Monolithic, Client-Server, 3-Tier, n-Tier

Filed under Software Architecture, VB Feng Shui

You are writing all your applications with a Client-Server architecture, right?

Oh, wait, this isn’t the late 90’s.

You are writing all your applications as 3-Tier assemblies, right?

Oh, wait, this isn’t the early 2000’s.

You are writing all your applications… Oh, to heck with it.

What’s the architecture du jour these days, anyway, n-tier? x-tier? SOA? XYZ-PDQ?

So what’s all the hubbub?

I propose something radical. Logically tier your code based on functionality, not locality. If you do that properly, monolithic, Client-Server, 3-tier, n-tier, x-tier, tears for fears, it won’t matter.

Why not?

Because if the code is properly organized and logically tiered, you’ll be able to easily move it wherever it needs to go to create (and remove) whatever tiers become necessary.

For example, I once worked for a company building a sizable billing package based on SQL Server. We wanted it 3 tier (Presentation, Business Logic, and Data Access), but we also needed it to be:

  1. easy to debug and maintain, and I mean easy, not the “learn how to jump through hoops faster” easy, but really easy. The dev team was small. This was a requirement.
  2. easy to deploy in a demonstration mode. If a prospect couldn’t fire up a CD install and in 5 minutes or less be playing with it, it wasn’t going to fly.
  3. capable of scale-out deployment to accommodate multiple report generation servers, data analysis servers, etc.
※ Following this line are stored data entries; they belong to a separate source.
Relaxed structures from a DFT study of Hf(NH3)CpCl2 adsorbed on Hf/N-terminated HfN(100)

They can include metastable forms and reference structures, such as a clean host or a free molecule. Learned potentials proposed many of the starting structures, and made any amorphous part.

A slab (C5Cl2H8Hf41N41), relaxed in rev-vdW-DF2 with the first 40 atoms held:
97
Lattice="10.1277 0 0 0 10.1277 0 0 0 25" pbc="T T F"
N 0.01 0 6
Hf 5.074 0 6
N 3.048 1.013 6
Hf 8.112 1.013 6
Hf 1.023 2.026 6
N 6.087 2.026 6
Hf 4.061 3.038 6
N 9.125 3.038 6
N 2.035 4.051 6
Hf 7.099 4.051 6
Hf 0.01 5.064 6
N 5.074 5.064 6
Hf 3.048 6.077 6
N 8.112 6.077 6
N 1.023 7.089 6
Hf 6.087 7.089 6
N 4.061 8.102 6
Hf 9.125 8.102 6
Hf 2.035 9.115 6
N 7.099 9.115 6
Hf 0.01 0 8.265
N 5.074 0 8.265
Hf 3.048 1.013 8.265
N 8.112 1.013 8.265
N 1.023 2.026 8.265
Hf 6.087 2.026 8.265
N 4.061 3.038 8.265
Hf 9.125 3.038 8.265
Hf 2.035 4.051 8.265
N 7.099 4.051 8.265
N 0.01 5.064 8.265
Hf 5.074 5.064 8.265
N 3.048 6.077 8.265
Hf 8.112 6.077 8.265
Hf 1.023 7.089 8.265
N 6.087 7.089 8.265
Hf 4.061 8.102 8.265
N 9.125 8.102 8.265
N 2.035 9.115 8.265
Hf 7.099 9.115 8.265
Hf 5.078 0.007 10.527
Hf 8.097 1.035 10.516
Hf 1.012 2.038 10.508
Hf 4.089 3.043 10.513
Hf 10.109 5.06 10.538
Hf 3.058 6.07 10.524
Hf 6.085 7.061 10.514
Hf 9.12 8.086 10.516
Hf 2.036 9.113 10.519
N 3.043 1.025 10.553
N 6.091 2.027 10.596
N 9.12 3.038 10.563
N 2.04 4.048 10.555
Hf 7.103 4.053 10.618
N 5.076 5.061 10.598
N 8.103 6.074 10.562
N 1.023 7.087 10.556
N 4.069 8.097 10.56
N 7.098 9.114 10.563
N 0.001 10.125 10.556
Hf 3.029 0.997 12.691
N 4.036 3.029 12.747
Hf 2.02 4.05 12.692
Hf 1.029 7.092 12.705
Hf 4.047 8.116 12.705
Hf 7.093 9.106 12.699
Hf 0.008 10.124 12.696
N 8.098 0.987 12.758
N 1.042 2.014 12.786
Hf 6.066 2 12.843
Hf 9.166 3.022 12.806
N 0.04 5.073 12.847
Hf 5.048 5.066 12.844
N 3.042 6.077 12.847
Hf 8.143 6.115 12.805
N 6.06 7.098 12.756
N 9.133 8.126 12.796
N 7.105 4.053 12.911
N 2.026 9.115 12.851
N 5.064 10.118 12.853
H 4.761 1.872 14.935
H 3.925 4.365 14.946
Hf 7.186 4.073 15.233
Cl 9.137 2.356 15.317
C 5.411 2.668 15.342
C 4.924 4.118 15.349
Cl 7.696 6.621 15.319
C 6.056 2.467 16.65
C 5.322 4.654 16.662
H 9.588 4.866 16.659
H 6.521 1.537 16.971
H 5.133 5.672 16.997
N 8.697 4.581 17.08
C 5.924 3.635 17.422
H 8.898 3.773 17.675
H 8.381 5.361 17.662
H 6.34 3.769 18.421

A slab (C5Cl2H8Hf41N41), relaxed in rev-vdW-DF2 with the first 40 atoms held:
97
Lattice="10.1277 0 0 0 10.1277 0 0 0 25" pbc="T T F"
N 0.01 0 6
Hf 5.074 0 6
N 3.048 1.013 6
Hf 8.112 1.013 6
Hf 1.023 2.026 6
N 6.087 2.026 6
Hf 4.061 3.038 6
N 9.125 3.038 6
N 2.035 4.051 6
Hf 7.099 4.051 6
Hf 0.01 5.064 6
N 5.074 5.064 6
Hf 3.048 6.077 6
N 8.112 6.077 6
N 1.023 7.089 6
Hf 6.087 7.089 6
N 4.061 8.102 6
Hf 9.125 8.102 6
Hf 2.035 9.115 6
N 7.099 9.115 6
Hf 0.01 0 8.265
N 5.074 0 8.265
Hf 3.048 1.013 8.265
N 8.112 1.013 8.265
N 1.023 2.026 8.265
Hf 6.087 2.026 8.265
N 4.061 3.038 8.265
Hf 9.125 3.038 8.265
Hf 2.035 4.051 8.265
N 7.099 4.051 8.265
N 0.01 5.064 8.265
Hf 5.074 5.064 8.265
N 3.048 6.077 8.265
Hf 8.112 6.077 8.265
Hf 1.023 7.089 8.265
N 6.087 7.089 8.265
Hf 4.061 8.102 8.265
N 9.125 8.102 8.265
N 2.035 9.115 8.265
Hf 7.099 9.115 8.265
Hf 5.062 0.004 10.515
Hf 8.144 1.014 10.524
Hf 4.04 3.029 10.519
Hf 7.115 4.04 10.506
Hf 0.012 5.029 10.515
Hf 3.042 6.062 10.5
Hf 6.089 7.087 10.52
Hf 9.135 8.112 10.52
Hf 2.026 9.141 10.531
N 7.098 9.123 10.549
N 3.038 1.019 10.588
Hf 1.018 2.017 10.649
N 6.093 2.022 10.563
N 9.122 3.032 10.585
N 2.034 4.047 10.56
N 5.076 5.054 10.555
N 8.124 6.073 10.566
N 1.022 7.085 10.563
N 4.054 8.096 10.55
N 0.017 10.125 10.58
Hf 6.097 2.025 12.692
Hf 5.084 5.069 12.692
Hf 8.097 6.08 12.708
Hf 1.027 7.067 12.693
Hf 4.069 8.088 12.689
Hf 7.073 9.086 12.685
Hf 3.083 1.009 12.828
N 8.093 0.997 12.791
N 4.116 3.049 12.792
Hf 9.12 3.044 12.848
N 7.09 4.048 12.799
Hf 2.065 4.072 12.808
N 0.003 5.074 12.791
N 3.066 6.099 12.768
N 6.081 7.078 12.847
N 9.116 8.069 12.799
N 2.049 9.072 12.823
N 5.087 10.117 12.82
N 1.004 2.035 12.869
Hf 10.119 10.08 12.863
H 4.14 0.366 15.019
Hf 1.317 2.011 15.114
H 8.906 8.763 15.057
N 9.293 9.72 15.132
H 8.509 0.25 15.247
Cl 2.068 4.394 15.349
Cl 9.055 2.899 15.457
C 3.304 0.707 15.643
H 1.911 9.077 15.596
H 9.835 9.762 15.999
C 2.18 10.031 16.045
C 3.354 1.825 16.534
H 4.082 2.631 16.487
C 1.533 0.563 17.13
C 2.265 1.746 17.433
H 0.675 0.204 17.697
H 2.018 2.469 18.206

A slab (C5Cl2H8Hf41N41), relaxed in rev-vdW-DF2 with the first 40 atoms held:
97
Lattice="10.1277 0 0 0 10.1277 0 0 0 25" pbc="T T F"
N 0.01 0 6
Hf 5.074 0 6
N 3.048 1.013 6
Hf 8.112 1.013 6
Hf 1.023 2.026 6
N 6.087 2.026 6
Hf 4.061 3.038 6
N 9.125 3.038 6
N 2.035 4.051 6
Hf 7.099 4.051 6
Hf 0.01 5.064 6
N 5.074 5.064 6
Hf 3.048 6.077 6
N 8.112 6.077 6
N 1.023 7.089 6
Hf 6.087 7.089 6
N 4.061 8.102 6
Hf 9.125 8.102 6
Hf 2.035 9.115 6
N 7.099 9.115 6
Hf 0.01 0 8.265
N 5.074 0 8.265
Hf 3.048 1.013 8.265
N 8.112 1.013 8.265
N 1.023 2.026 8.265
Hf 6.087 2.026 8.265
N 4.061 3.038 8.265
Hf 9.125 3.038 8.265
Hf 2.035 4.051 8.265
N 7.099 4.051 8.265
N 0.01 5.064 8.265
Hf 5.074 5.064 8.265
N 3.048 6.077 8.265
Hf 8.112 6.077 8.265
Hf 1.023 7.089 8.265
N 6.087 7.089 8.265
Hf 4.061 8.102 8.265
N 9.125 8.102 8.265
N 2.035 9.115 8.265
Hf 7.099 9.115 8.265
Hf 8.089 1.004 10.513
Hf 1.033 2.018 10.511
Hf 4.062 3.016 10.512
Hf 7.099 4.051 10.509
Hf 0.009 5.062 10.522
Hf 3.055 6.086 10.517
Hf 6.086 7.112 10.527
Hf 9.11 8.105 10.511
Hf 2.059 9.123 10.528
N 0.012 0.001 10.561
N 3.047 1.01 10.57
N 6.083 2.022 10.589
N 9.124 3.025 10.565
N 2.041 4.055 10.557
N 5.072 5.059 10.56
N 8.109 6.083 10.552
N 1.017 7.092 10.553
N 4.067 8.106 10.572
N 7.099 9.119 10.573
Hf 5.071 10.125 10.65
Hf 0.006 0.002 12.694
Hf 9.131 3.054 12.71
Hf 2.03 4.051 12.699
Hf 5.087 5.06 12.7
Hf 8.117 6.062 12.7
Hf 1.009 7.082 12.691
Hf 3.026 1.036 12.833
N 8.136 1.029 12.77
N 1 2.038 12.788
Hf 6.104 2.061 12.777
N 4.061 3.064 12.768
N 7.103 4.058 12.845
N 3.041 6.061 12.808
N 6.096 7.063 12.825
Hf 4.048 8.074 12.788
N 9.146 8.095 12.789
N 2.003 9.106 12.824
Hf 7.13 9.108 12.832
N 5.081 0.011 12.899
N 0.012 5.066 12.853
H 3.581 6.993 14.801
Hf 5.002 10.02 15.194
Cl 3.012 1.566 15.365
Cl 7.528 9.405 15.372
C 3.924 7.78 15.491
H 2.075 9.002 15.808
H 5.999 7.104 15.98
C 3.073 8.727 16.137
C 5.142 7.725 16.23
H 6.898 1.8 16.279
H 5.424 2.553 16.263
N 5.9 1.67 16.48
C 3.771 9.262 17.249
C 5.053 8.642 17.305
H 5.807 1.511 17.493
H 3.391 10.024 17.925
H 5.837 8.84 18.032

A slab (C5Cl2H8Hf41N41), relaxed in rev-vdW-DF2 with the first 40 atoms held:
97
Lattice="10.1277 0 0 0 10.1277 0 0 0 25" pbc="T T F"
N 0.01 0 6
Hf 5.074 0 6
N 3.048 1.013 6
Hf 8.112 1.013 6
Hf 1.023 2.026 6
N 6.087 2.026 6
Hf 4.061 3.038 6
N 9.125 3.038 6
N 2.035 4.051 6
Hf 7.099 4.051 6
Hf 0.01 5.064 6
N 5.074 5.064 6
Hf 3.048 6.077 6
N 8.112 6.077 6
N 1.023 7.089 6
Hf 6.087 7.089 6
N 4.061 8.102 6
Hf 9.125 8.102 6
Hf 2.035 9.115 6
N 7.099 9.115 6
Hf 0.01 0 8.265
N 5.074 0 8.265
Hf 3.048 1.013 8.265
N 8.112 1.013 8.265
N 1.023 2.026 8.265
Hf 6.087 2.026 8.265
N 4.061 3.038 8.265
Hf 9.125 3.038 8.265
Hf 2.035 4.051 8.265
N 7.099 4.051 8.265
N 0.01 5.064 8.265
Hf 5.074 5.064 8.265
N 3.048 6.077 8.265
Hf 8.112 6.077 8.265
Hf 1.023 7.089 8.265
N 6.087 7.089 8.265
Hf 4.061 8.102 8.265
N 9.125 8.102 8.265
N 2.035 9.115 8.265
Hf 7.099 9.115 8.265
Hf 5.065 0.01 10.513
Hf 8.135 1.026 10.523
Hf 4.043 3.035 10.528
Hf 7.109 4.049 10.519
Hf 0.009 5.047 10.522
Hf 3.049 6.078 10.519
Hf 6.081 7.092 10.524
Hf 9.13 8.121 10.499
Hf 2.032 9.147 10.513
N 0.011 0.001 10.57
N 3.054 1.016 10.568
Hf 1.024 2.022 10.64
N 6.087 2.028 10.563
N 9.134 3.035 10.582
N 2.025 4.049 10.567
N 5.079 5.059 10.557
N 8.114 6.087 10.551
N 1.021 7.098 10.557
N 4.051 8.113 10.553
N 7.101 9.126 10.558
Hf 6.089 2.027 12.698
Hf 5.085 5.095 12.705
Hf 8.107 6.098 12.689
Hf 1.026 7.106 12.69
Hf 4.071 8.095 12.699
Hf 7.091 9.114 12.697
Hf 3.072 0.99 12.828
N 8.086 1.02 12.817
N 4.075 3.056 12.832
Hf 9.107 3.066 12.824
Hf 2.035 4.104 12.751
N 7.084 4.072 12.813
N 10.117 5.117 12.792
N 9.12 8.096 12.78
N 2.041 9.104 12.779
N 5.094 10.126 12.794
Hf 10.118 10.119 12.829
N 1.058 2.019 12.879
N 3.048 6.089 12.868
N 6.092 7.102 12.855
H 3.689 3.487 14.938
H 8.113 3.651 14.911
Hf 0.971 2.276 15.158
Cl 3.155 0.814 15.42
Cl 0.031 9.963 15.354
C 8.983 3.401 15.539
H 0.094 5.281 15.457
N 2.928 3.683 15.611
H 2.815 4.702 15.664
C 10.012 4.332 15.943
H 8.322 1.484 16.483
C 8.983 2.344 16.503
H 3.27 3.363 16.527
C 0.503 3.811 17.112
C 10.011 2.578 17.446
H 1.307 4.284 17.672
H 0.143 1.933 18.282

In the end, we designed a server app as the BLL (it actually ran as a service), a database chock full of highly optimized stored procs as the DAL, and a fat client that contained not only the user-facing interface but also the entire server app internally. And the key to all this was that the code for the server was exactly the same code as was in the client. The code was literally shared between projects in our VCS.
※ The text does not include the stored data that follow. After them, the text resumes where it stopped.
Si -0.142 6.537 19.713
Si -0.139 17.538 19.706
O 1.133 7.516 19.775
O 1.137 18.515 19.776
O 3.65 7.038 20.004
O -8.084 12.064 19.962
O 2.909 12.062 19.962
O 3.653 18.038 20.007
O -3.656 3.845 20.126
O -3.659 14.841 20.122
Si 3.803 5.45 20.155
Si 3.798 16.449 20.155
O -1.057 1.127 20.343
O -1.3 7.423 20.436
O -1.06 12.127 20.35
O -1.299 18.424 20.427
O 0.133 5.136 20.497
Si -8.424 10.59 20.516
Si 2.569 10.586 20.51
O 0.128 16.136 20.49
Si -1.694 8.986 20.598
O -10.02 10.504 20.626
O 0.975 10.498 20.625
Si -1.689 19.987 20.588
Si 1.27 3.986 20.661
Si 1.264 14.986 20.657
O -5.742 16.249 20.746
O 5.251 16.237 20.746
O 7.721 9.05 20.945
O 2.658 4.743 21.034
O -3.283 9.049 20.959
O 2.651 15.743 21.033
Si -4.509 15.439 21.365
Si 6.488 15.437 21.368
O 0.998 2.87 21.794
O -1.163 9.974 21.828
O 9.837 9.974 21.822
Si -1.588 11.584 21.791
Si 9.415 11.584 21.783
O 0.992 13.869 21.79
O -3.206 11.532 21.898
O 7.797 11.532 21.891
O 3.213 10.445 21.957
O -7.781 10.45 21.96
O -3.648 5.462 22.23
Si -3.731 10.006 22.221
Si 7.275 10.005 22.208
O -3.633 16.459 22.222
O -5.321 9.876 22.311
O 5.682 9.883 22.286
O -5.133 14.247 22.251
O 5.871 14.239 22.253
O -0.947 1.513 22.931
O -0.947 12.513 22.938
Si -6.579 10.598 23.002
Si 4.426 10.597 22.981
Si 0.467 2.268 23.185
Si 0.468 13.269 23.185
O -1.39 4.977 23.403
O -2.189 7.387 23.369
O -6.133 12.102 23.357
O 4.864 12.098 23.363
O -1.375 15.981 23.4
O -2.183 18.387 23.363
Si -2.749 5.866 23.506
Si -2.737 16.864 23.499
Si -5.702 13.624 23.605
Si 5.299 13.625 23.61
O -3.134 9.718 23.709
O 7.857 9.711 23.7
O -9.617 12.225 24.036
O 1.389 12.227 24.032
O 0.462 3.482 24.23
O -7.053 14.357 24.173
O 3.949 14.359 24.176
O 0.474 14.485 24.229
O 0.924 6.003 24.285
O 3.943 9.894 24.348
O 0.934 17.01 24.291
Si -2.122 8.643 24.389
O -7.077 9.907 24.359
Si -2.124 19.642 24.385
Si -0.237 4.892 24.502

When connected to an actual server component, it got all the benefits thereof. But for debugging, it was unbelievably efficient to have both the client and server right there running at one time not only in the same IDE, but actually as part of the same executable. And deployment was a snap because the demo install didn’t have to bother with a server installation, it just created the DB and dropped the client on the machine.

If we’d needed to split functionality out farther, it would have been a very straightforward process because internally, everything was already split out.

The bottom line is:

Get the logical tiers right and encapsulate with a vengence.

Note to self: Vengeful Encapsulation. Sweet band name!